Page text
- - - - -
The State of Agentic AI Security

I have spent five rounds attacking my own coach. I leaked its tool list. I tried to poison its memory and failed. I found a paid endpoint with no rate limit. I fired a destructive tool off a two-word message. Then I went after the wall between users and it held. Five small dents in one small app.

This week I read the OWASP report on the state of agentic AI security. It is a wide survey of the whole field, not one app. And the strange thing about reading it was recognition. Every attack I ran by hand on my coach is a row in their table. My five rounds are five entries in a map someone else already drew, at the scale of the whole industry.

The headline of the report is one sentence. What was a theoretical risk a year ago is now operational. The threats are not papers and proofs of concept anymore. They are CVEs, breach reports, and named incidents. Theory went operational.

The Shape Of Every Attack

There is one idea under most of it. Simon Willison calls it the lethal trifecta. An agent is exploitable end to end when it has three things in one session. Access to private data. Exposure to untrusted content. The ability to talk to the outside world. Have all three and a single injection can read your secrets and ship them out the door.

This is the shape of nearly every attack in the report. Instructions ride in on untrusted content. The agent uses its private access to do the attacker’s work. The agent’s own ability to act becomes the delivery truck. The agent is not breached the way a server gets breached. It is convinced.

Meta turned the trifecta into a rule. The Rule of Two. In any session without a human approving the action, an agent should hold no more than two of the three properties. Want all three, put a person in the loop. It is not a complete fix and the report says so. It is the first honest design constraint I have seen that maps to how these attacks actually work.
- - - - -
Work instructions
Using the text on the state of agentic AI security, explain in one to three sentences why its writer felt "recognition" when reading the OWASP report.

Data records
- - - - -
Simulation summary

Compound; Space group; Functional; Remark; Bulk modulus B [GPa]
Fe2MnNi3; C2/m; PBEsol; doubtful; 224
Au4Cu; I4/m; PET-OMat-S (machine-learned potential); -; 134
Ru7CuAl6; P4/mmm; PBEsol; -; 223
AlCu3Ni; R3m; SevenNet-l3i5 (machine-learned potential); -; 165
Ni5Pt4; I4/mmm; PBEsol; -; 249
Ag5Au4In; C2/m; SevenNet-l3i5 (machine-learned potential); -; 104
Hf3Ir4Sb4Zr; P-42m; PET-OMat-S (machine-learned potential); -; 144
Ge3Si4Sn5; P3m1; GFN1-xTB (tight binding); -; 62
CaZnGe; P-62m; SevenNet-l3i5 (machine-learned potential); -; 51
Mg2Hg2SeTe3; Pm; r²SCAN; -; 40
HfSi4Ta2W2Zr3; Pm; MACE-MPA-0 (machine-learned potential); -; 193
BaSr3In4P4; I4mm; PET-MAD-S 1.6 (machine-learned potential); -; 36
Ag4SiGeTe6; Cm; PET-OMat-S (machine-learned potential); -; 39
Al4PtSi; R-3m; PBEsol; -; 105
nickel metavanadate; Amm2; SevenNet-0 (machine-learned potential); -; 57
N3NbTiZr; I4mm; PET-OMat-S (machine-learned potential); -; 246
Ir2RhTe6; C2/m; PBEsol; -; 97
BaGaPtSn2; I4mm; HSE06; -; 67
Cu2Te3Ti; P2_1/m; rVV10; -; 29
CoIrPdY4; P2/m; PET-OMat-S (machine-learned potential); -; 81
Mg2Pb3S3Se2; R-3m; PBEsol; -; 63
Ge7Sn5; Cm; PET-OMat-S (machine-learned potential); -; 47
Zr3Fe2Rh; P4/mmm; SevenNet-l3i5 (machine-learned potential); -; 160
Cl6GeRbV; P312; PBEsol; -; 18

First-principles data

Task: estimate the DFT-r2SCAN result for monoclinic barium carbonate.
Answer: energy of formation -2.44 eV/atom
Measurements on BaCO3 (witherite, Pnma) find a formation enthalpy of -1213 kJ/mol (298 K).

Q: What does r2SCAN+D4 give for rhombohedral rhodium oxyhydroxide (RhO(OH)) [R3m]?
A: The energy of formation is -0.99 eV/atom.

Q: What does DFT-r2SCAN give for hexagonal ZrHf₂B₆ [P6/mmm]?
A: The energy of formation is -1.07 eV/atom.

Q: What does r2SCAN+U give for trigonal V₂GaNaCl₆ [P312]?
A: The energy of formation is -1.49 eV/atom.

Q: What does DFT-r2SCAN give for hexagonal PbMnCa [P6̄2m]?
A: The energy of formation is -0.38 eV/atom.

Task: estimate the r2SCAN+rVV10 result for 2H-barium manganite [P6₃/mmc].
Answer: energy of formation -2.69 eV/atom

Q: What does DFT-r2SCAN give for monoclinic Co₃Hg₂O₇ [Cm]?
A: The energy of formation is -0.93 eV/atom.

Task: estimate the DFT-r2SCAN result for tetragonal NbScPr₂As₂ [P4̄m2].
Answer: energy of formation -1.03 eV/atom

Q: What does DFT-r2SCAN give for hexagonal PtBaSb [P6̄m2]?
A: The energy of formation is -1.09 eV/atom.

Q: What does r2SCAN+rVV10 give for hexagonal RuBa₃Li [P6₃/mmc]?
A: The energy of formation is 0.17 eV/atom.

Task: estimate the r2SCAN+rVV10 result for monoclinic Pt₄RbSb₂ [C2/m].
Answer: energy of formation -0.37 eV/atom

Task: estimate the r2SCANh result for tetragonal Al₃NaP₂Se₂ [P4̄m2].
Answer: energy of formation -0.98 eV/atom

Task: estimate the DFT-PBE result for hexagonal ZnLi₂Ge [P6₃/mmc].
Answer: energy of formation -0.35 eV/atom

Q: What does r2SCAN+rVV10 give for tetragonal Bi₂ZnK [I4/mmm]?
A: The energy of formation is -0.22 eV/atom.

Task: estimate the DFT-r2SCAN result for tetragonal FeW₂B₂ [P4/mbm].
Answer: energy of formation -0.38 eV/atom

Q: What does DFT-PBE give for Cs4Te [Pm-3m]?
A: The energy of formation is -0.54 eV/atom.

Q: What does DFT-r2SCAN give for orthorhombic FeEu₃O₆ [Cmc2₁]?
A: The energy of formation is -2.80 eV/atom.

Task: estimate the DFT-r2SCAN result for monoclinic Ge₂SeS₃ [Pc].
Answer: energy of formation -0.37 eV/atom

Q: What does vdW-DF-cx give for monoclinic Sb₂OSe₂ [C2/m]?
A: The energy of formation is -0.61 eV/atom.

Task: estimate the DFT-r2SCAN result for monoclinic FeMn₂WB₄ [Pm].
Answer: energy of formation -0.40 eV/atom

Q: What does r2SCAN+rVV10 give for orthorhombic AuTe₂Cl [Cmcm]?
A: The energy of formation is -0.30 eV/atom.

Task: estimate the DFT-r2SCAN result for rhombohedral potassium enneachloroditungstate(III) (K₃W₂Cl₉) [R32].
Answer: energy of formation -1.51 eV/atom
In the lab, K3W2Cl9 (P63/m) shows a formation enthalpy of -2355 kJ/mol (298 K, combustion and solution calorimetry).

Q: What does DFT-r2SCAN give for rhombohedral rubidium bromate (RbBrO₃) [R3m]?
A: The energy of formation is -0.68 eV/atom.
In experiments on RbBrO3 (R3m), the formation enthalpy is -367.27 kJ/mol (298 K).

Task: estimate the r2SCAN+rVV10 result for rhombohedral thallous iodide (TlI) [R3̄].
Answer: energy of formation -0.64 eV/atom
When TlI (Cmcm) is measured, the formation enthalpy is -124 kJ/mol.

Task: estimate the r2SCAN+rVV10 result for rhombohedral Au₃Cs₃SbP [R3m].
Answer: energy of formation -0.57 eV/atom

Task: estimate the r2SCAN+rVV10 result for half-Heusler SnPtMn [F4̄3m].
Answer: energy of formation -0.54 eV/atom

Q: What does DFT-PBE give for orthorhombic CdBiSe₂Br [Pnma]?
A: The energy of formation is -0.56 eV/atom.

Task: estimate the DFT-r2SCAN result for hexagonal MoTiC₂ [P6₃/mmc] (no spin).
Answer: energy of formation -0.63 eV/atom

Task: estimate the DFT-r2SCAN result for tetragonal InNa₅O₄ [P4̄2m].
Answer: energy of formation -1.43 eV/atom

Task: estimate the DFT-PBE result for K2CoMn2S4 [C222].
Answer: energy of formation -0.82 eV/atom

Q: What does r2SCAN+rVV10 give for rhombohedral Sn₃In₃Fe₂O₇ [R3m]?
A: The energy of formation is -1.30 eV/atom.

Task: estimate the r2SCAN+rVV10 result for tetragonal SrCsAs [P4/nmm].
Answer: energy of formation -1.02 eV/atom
- - - - -
Solution for this task
Every attack the writer had run by hand on the coach appears as a row in the report's table. The five rounds matched five entries in a map someone else had already drawn, at the scale of the whole industry.